- WHAT THE TASK ASKS: Your answer must be the records below, printed exactly.

** Opening EXERCISE INPUTS block **

compound & space group & system & method & remark & result \\
\hline
tetragonal TaAs (tantalum arsenide) & I4₁md & freestanding NW (wire axis ∥ [100], D = 1.24 nm), longitudinal transport at 300 K, one 24-atom Ta₁₂As₁₂ unit per period & r2SCAN & not checked against measurements; partly reconstructed from the ideal cut; magnetic here, unlike the bulk, perhaps spuriously; its moments gain little, and may vanish with more k-points; very sensitive to the Fermi level & ballistic conductance (Fermi level shifted by -0.2 eV) 3.31 G₀; ballistic conductance (Fermi level shifted by -0.1 eV) 3.59 G₀; ballistic conductance (Fermi level shifted by +0.1 eV) 2.92 G₀; ballistic conductance (Fermi level shifted by +0.2 eV) 2.92 G₀ \\
tetragonal MoSi₂ (molybdenum disilicide) & I4/mmm & freestanding NW (wire axis ∥ [100], D = 1.06 nm), longitudinal transport at 300 K, one 21-atom Mo₇Si₁₄ unit per period & RPBE on rescaled r2SCAN geometries & not checked against measurements; functionals differ widely on its moments; its moments gain little, and may vanish with more k-points & ballistic conductance 5.65 G₀; ballistic conductance per cross-sectional area 0.491 ×10¹⁵ S/m²; ratio to the bulk's ballistic conductance per area 4.40; ratio to the bulk's conductivity (at the same constant relaxation time) 2.63; share of the ballistic conductance in the majority spin channel 46 % \\
W & Im-3m & free-standing 1.27 nm diameter [100] nanowire, 25 atoms per repeat, 300 K, current along the wire & PBEsol + non-self-consistent spin-orbit coupling on rescaled r2SCAN geometries & not checked against measurements & ballistic conductance 17.2 G₀; ballistic conductance per cross-sectional area 1.07 ×10¹⁵ S/m²; ratio to the bulk's ballistic conductance per area 1.20; ratio to the bulk's conductivity (at the same constant relaxation time) 0.792 \\
cubic Nb (niobium metal) & Im3̄m & freestanding NW (wire axis ∥ [111], D = 1.24 nm), periodic cell of 19 atoms, current parallel to the wire, at 300 K & r2SCAN & not checked against measurements; magnetic here, unlike the bulk, perhaps spuriously; functionals differ widely on its moments & ballistic conductance (Fermi level shifted by -0.2 eV) 17.1 G₀; ballistic conductance (Fermi level shifted by -0.1 eV) 15.7 G₀; ballistic conductance (Fermi level shifted by +0.1 eV) 15.1 G₀; ballistic conductance (Fermi level shifted by +0.2 eV) 14.8 G₀ \\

| crystal | space group | theory | electron effective mass m_e* at 6° from a [mₑ] | electron effective mass at 6° from c* [mₑ] | electron mass parallel to the b-axis [mₑ] |
|---|---|---|---|---|---|
| InNbCl6 | C2/m | r2SCAN+rVV10 | 2.5 | 2.6 | 2.9 |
TlZnAsO4 (P21, No. 4) by r2SCAN -> static ε_r 12.8
InAsO3 (R3m, No. 160) by PBE0 -> static ε_r 7.1
Ca3FeSi2O8 (Pmc21, No. 26) by r2SCAN+U, with HSE06's ε∞ -> static ε_r 8.8
Ba3Al2As4 (Pnma, No. 62) by HSEsol -> static ε_r 17.8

Computed values

Formula & Symmetry & Case & Theory & Remark & ΔE$_{f}$ [eV] \\
\hline
InGa$_{2}$Al$_{5}$N$_{8}$ & Pmm2, #25 & V$_{Al}^{0}$ (site 4 of 4), 32-atom cell, from the pure elements & AM05 & doubtful: it includes the strain energy of another functional's geometry & 7.25 \\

Simulation summary

Task: estimate the ωB97X-D3(BJ) result for gaseous TiFCl3⁺ (doublet, cation of: trichlorofluorotitanium).
Answer: max. bond angle Cl-Ti-F 117 deg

## Cr2SiO4 (Fddd), (010) surface
r2SCAN meta-GGA results
E_surf: 1.04 J/m2

## (120) orthorhombic ordered Mg₀.₇₅Hg₀.₂₅O surface (#31)
r2SCAN meta-GGA results
E_surf: 1.15 J/m2

## Sr2ZnGe2O7 (P-421m), (201) surface
r2SCAN+rVV10 results
remark: perhaps lowered by a distortion
E_surf: 1.09 J/m2

## (201) orthorhombic CrCoSi surface (#62)
r2SCAN meta-GGA results
E_surf: 2.50 J/m2

## (100) tetragonal ScZr₂In surface (#139)
r2SCAN meta-GGA results
E_surf: 1.50 J/m2

## thorite (ThSiO₄), (100) slab
r2SCAN+rVV10 results
E_surf: 1.08 J/m2

## (11-20) wurtzite BeO surface (#186)
r2SCAN meta-GGA results
E_surf: 1.62 J/m2

## (01-15) rhombohedral Ag₂ZrTeO₆ surface (#148)
r2SCAN meta-GGA results
E_surf: 1.13 J/m2

## (110) orthorhombic SiTe surface (#62)
r2SCAN+D4 results
E_surf: 0.22 J/m2

## (113) tetragonal Fe₃Co₄Ge surface (#123)
r2SCAN meta-GGA results
E_surf: 2.45 J/m2

## (011) orthorhombic TiW₂Re surface (#71)
r2SCAN meta-GGA results
E_surf: 3.56 J/m2

## (21-30) NiAs-type AuSn surface
r2SCAN meta-GGA results
E_surf: 0.68 J/m2

## (10-11) trigonal NdHfSbO₆ surface (#149)
r2SCAN meta-GGA results
E_surf: 1.12 J/m2

## (0001) dhcp Pr surface (#194)
r2SCAN meta-GGA results
E_surf: 0.85 J/m2

## (0001) trigonal CsSn₆Te₈ surface (#147)
r2SCAN+rVV10 results
E_surf: 0.32 J/m2

## LiSbTeO6 (P-31c), (0001) surface
r2SCAN meta-GGA results
remark: may be polar
E_surf: 0.84 J/m2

Simulation summary

barite-type RbClO4
functional: r2SCAN meta-GGA
V/N: 16.7 Å³/atom
expt.: volume 16.82 Å³/atom (diffraction)

FrCsSe2 in R3m
functional: r2SCAN meta-GGA
magnetic moment per atom: 0.00 μ_B/atom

{"compound": "WI2Cl2", "space_group": "No. 12", "method": "r2SCAN+U+rVV10", "V/N [Å^3/atom]": 30.5}
{"compound": "double perovskite cesium silver antimony chloride", "method": "PBE", "total magnetic moment per atom [μ_B/atom]": 0.00}
{"compound": "NiIr", "space_group": "No. 141", "method": "PBE", "formation energy from the elements [eV per atom]": -0.04}
{"compound": "Cs2Pt3Se4", "space_group": "No. 69", "method": "r2SCAN", "formation energy from the elements [eV per atom]": -0.84}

** Closing EXERCISE INPUTS block **

- OUTPUT BELOW:
compound & space group & system & method & remark & result \\
\hline
tetragonal TaAs (tantalum arsenide) & I4₁md & freestanding NW (wire axis ∥ [100], D = 1.24 nm), longitudinal transport at 300 K, one 24-atom Ta₁₂As₁₂ unit per period & r2SCAN & not checked against measurements; partly reconstructed from the ideal cut; magnetic here, unlike the bulk, perhaps spuriously; its moments gain little, and may vanish with more k-points; very sensitive to the Fermi level & ballistic conductance (Fermi level shifted by -0.2 eV) 3.31 G₀; ballistic conductance (Fermi level shifted by -0.1 eV) 3.59 G₀; ballistic conductance (Fermi level shifted by +0.1 eV) 2.92 G₀; ballistic conductance (Fermi level shifted by +0.2 eV) 2.92 G₀ \\
tetragonal MoSi₂ (molybdenum disilicide) & I4/mmm & freestanding NW (wire axis ∥ [100], D = 1.06 nm), longitudinal transport at 300 K, one 21-atom Mo₇Si₁₄ unit per period & RPBE on rescaled r2SCAN geometries & not checked against measurements; functionals differ widely on its moments; its moments gain little, and may vanish with more k-points & ballistic conductance 5.65 G₀; ballistic conductance per cross-sectional area 0.491 ×10¹⁵ S/m²; ratio to the bulk's ballistic conductance per area 4.40; ratio to the bulk's conductivity (at the same constant relaxation time) 2.63; share of the ballistic conductance in the majority spin channel 46 % \\
W & Im-3m & free-standing 1.27 nm diameter [100] nanowire, 25 atoms per repeat, 300 K, current along the wire & PBEsol + non-self-consistent spin-orbit coupling on rescaled r2SCAN geometries & not checked against measurements & ballistic conductance 17.2 G₀; ballistic conductance per cross-sectional area 1.07 ×10¹⁵ S/m²; ratio to the bulk's ballistic conductance per area 1.20; ratio to the bulk's conductivity (at the same constant relaxation time) 0.792 \\
cubic Nb (niobium metal) & Im3̄m & freestanding NW (wire axis ∥ [111], D = 1.24 nm), periodic cell of 19 atoms, current parallel to the wire, at 300 K & r2SCAN & not checked against measurements; magnetic here, unlike the bulk, perhaps spuriously; functionals differ widely on its moments & ballistic conductance (Fermi level shifted by -0.2 eV) 17.1 G₀; ballistic conductance (Fermi level shifted by -0.1 eV) 15.7 G₀; ballistic conductance (Fermi level shifted by +0.1 eV) 15.1 G₀; ballistic conductance (Fermi level shifted by +0.2 eV) 14.8 G₀ \\

| crystal | space group | theory | electron effective mass m_e* at 6° from a [mₑ] | electron effective mass at 6° from c* [mₑ] | electron mass parallel to the b-axis [mₑ] |
|---|---|---|---|---|---|
| InNbCl6 | C2/m | r2SCAN+rVV10 | 2.5 | 2.6 | 2.9 |
TlZnAsO4 (P21, No. 4) by r2SCAN -> static ε_r 12.8
InAsO3 (R3m, No. 160) by PBE0 -> static ε_r 7.1
Ca3FeSi2O8 (Pmc21, No. 26) by r2SCAN+U, with HSE06's ε∞ -> static ε_r 8.8
Ba3Al2As4 (Pnma, No. 62) by HSEsol -> static ε_r 17.8

Computed values

Formula & Symmetry & Case & Theory & Remark & ΔE$_{f}$ [eV] \\
\hline
InGa$_{2}$Al$_{5}$N$_{8}$ & Pmm2, #25 & V$_{Al}^{0}$ (site 4 of 4), 32-atom cell, from the pure elements & AM05 & doubtful: it includes the strain energy of another functional's geometry & 7.25 \\

Simulation summary

Task: estimate the ωB97X-D3(BJ) result for gaseous TiFCl3⁺ (doublet, cation of: trichlorofluorotitanium).
Answer: max. bond angle Cl-Ti-F 117 deg

## Cr2SiO4 (Fddd), (010) surface
r2SCAN meta-GGA results
E_surf: 1.04 J/m2

## (120) orthorhombic ordered Mg₀.₇₅Hg₀.₂₅O surface (#31)
r2SCAN meta-GGA results
E_surf: 1.15 J/m2

## Sr2ZnGe2O7 (P-421m), (201) surface
r2SCAN+rVV10 results
remark: perhaps lowered by a distortion
E_surf: 1.09 J/m2

## (201) orthorhombic CrCoSi surface (#62)
r2SCAN meta-GGA results
E_surf: 2.50 J/m2

## (100) tetragonal ScZr₂In surface (#139)
r2SCAN meta-GGA results
E_surf: 1.50 J/m2

## thorite (ThSiO₄), (100) slab
r2SCAN+rVV10 results
E_surf: 1.08 J/m2

## (11-20) wurtzite BeO surface (#186)
r2SCAN meta-GGA results
E_surf: 1.62 J/m2

## (01-15) rhombohedral Ag₂ZrTeO₆ surface (#148)
r2SCAN meta-GGA results
E_surf: 1.13 J/m2

## (110) orthorhombic SiTe surface (#62)
r2SCAN+D4 results
E_surf: 0.22 J/m2

## (113) tetragonal Fe₃Co₄Ge surface (#123)
r2SCAN meta-GGA results
E_surf: 2.45 J/m2

## (011) orthorhombic TiW₂Re surface (#71)
r2SCAN meta-GGA results
E_surf: 3.56 J/m2

## (21-30) NiAs-type AuSn surface
r2SCAN meta-GGA results
E_surf: 0.68 J/m2

## (10-11) trigonal NdHfSbO₆ surface (#149)
r2SCAN meta-GGA results
E_surf: 1.12 J/m2

## (0001) dhcp Pr surface (#194)
r2SCAN meta-GGA results
E_surf: 0.85 J/m2

## (0001) trigonal CsSn₆Te₈ surface (#147)
r2SCAN+rVV10 results
E_surf: 0.32 J/m2

## LiSbTeO6 (P-31c), (0001) surface
r2SCAN meta-GGA results
remark: may be polar
E_surf: 0.84 J/m2

Simulation summary

barite-type RbClO4
functional: r2SCAN meta-GGA
V/N: 16.7 Å³/atom
expt.: volume 16.82 Å³/atom (diffraction)

FrCsSe2 in R3m
functional: r2SCAN meta-GGA
magnetic moment per atom: 0.00 μ_B/atom

{"compound": "WI2Cl2", "space_group": "No. 12", "method": "r2SCAN+U+rVV10", "V/N [Å^3/atom]": 30.5}
{"compound": "double perovskite cesium silver antimony chloride", "method": "PBE", "total magnetic moment per atom [μ_B/atom]": 0.00}
{"compound": "NiIr", "space_group": "No. 141", "method": "PBE", "formation energy from the elements [eV per atom]": -0.04}
{"compound": "Cs2Pt3Se4", "space_group": "No. 69", "method": "r2SCAN", "formation energy from the elements [eV per atom]": -0.84}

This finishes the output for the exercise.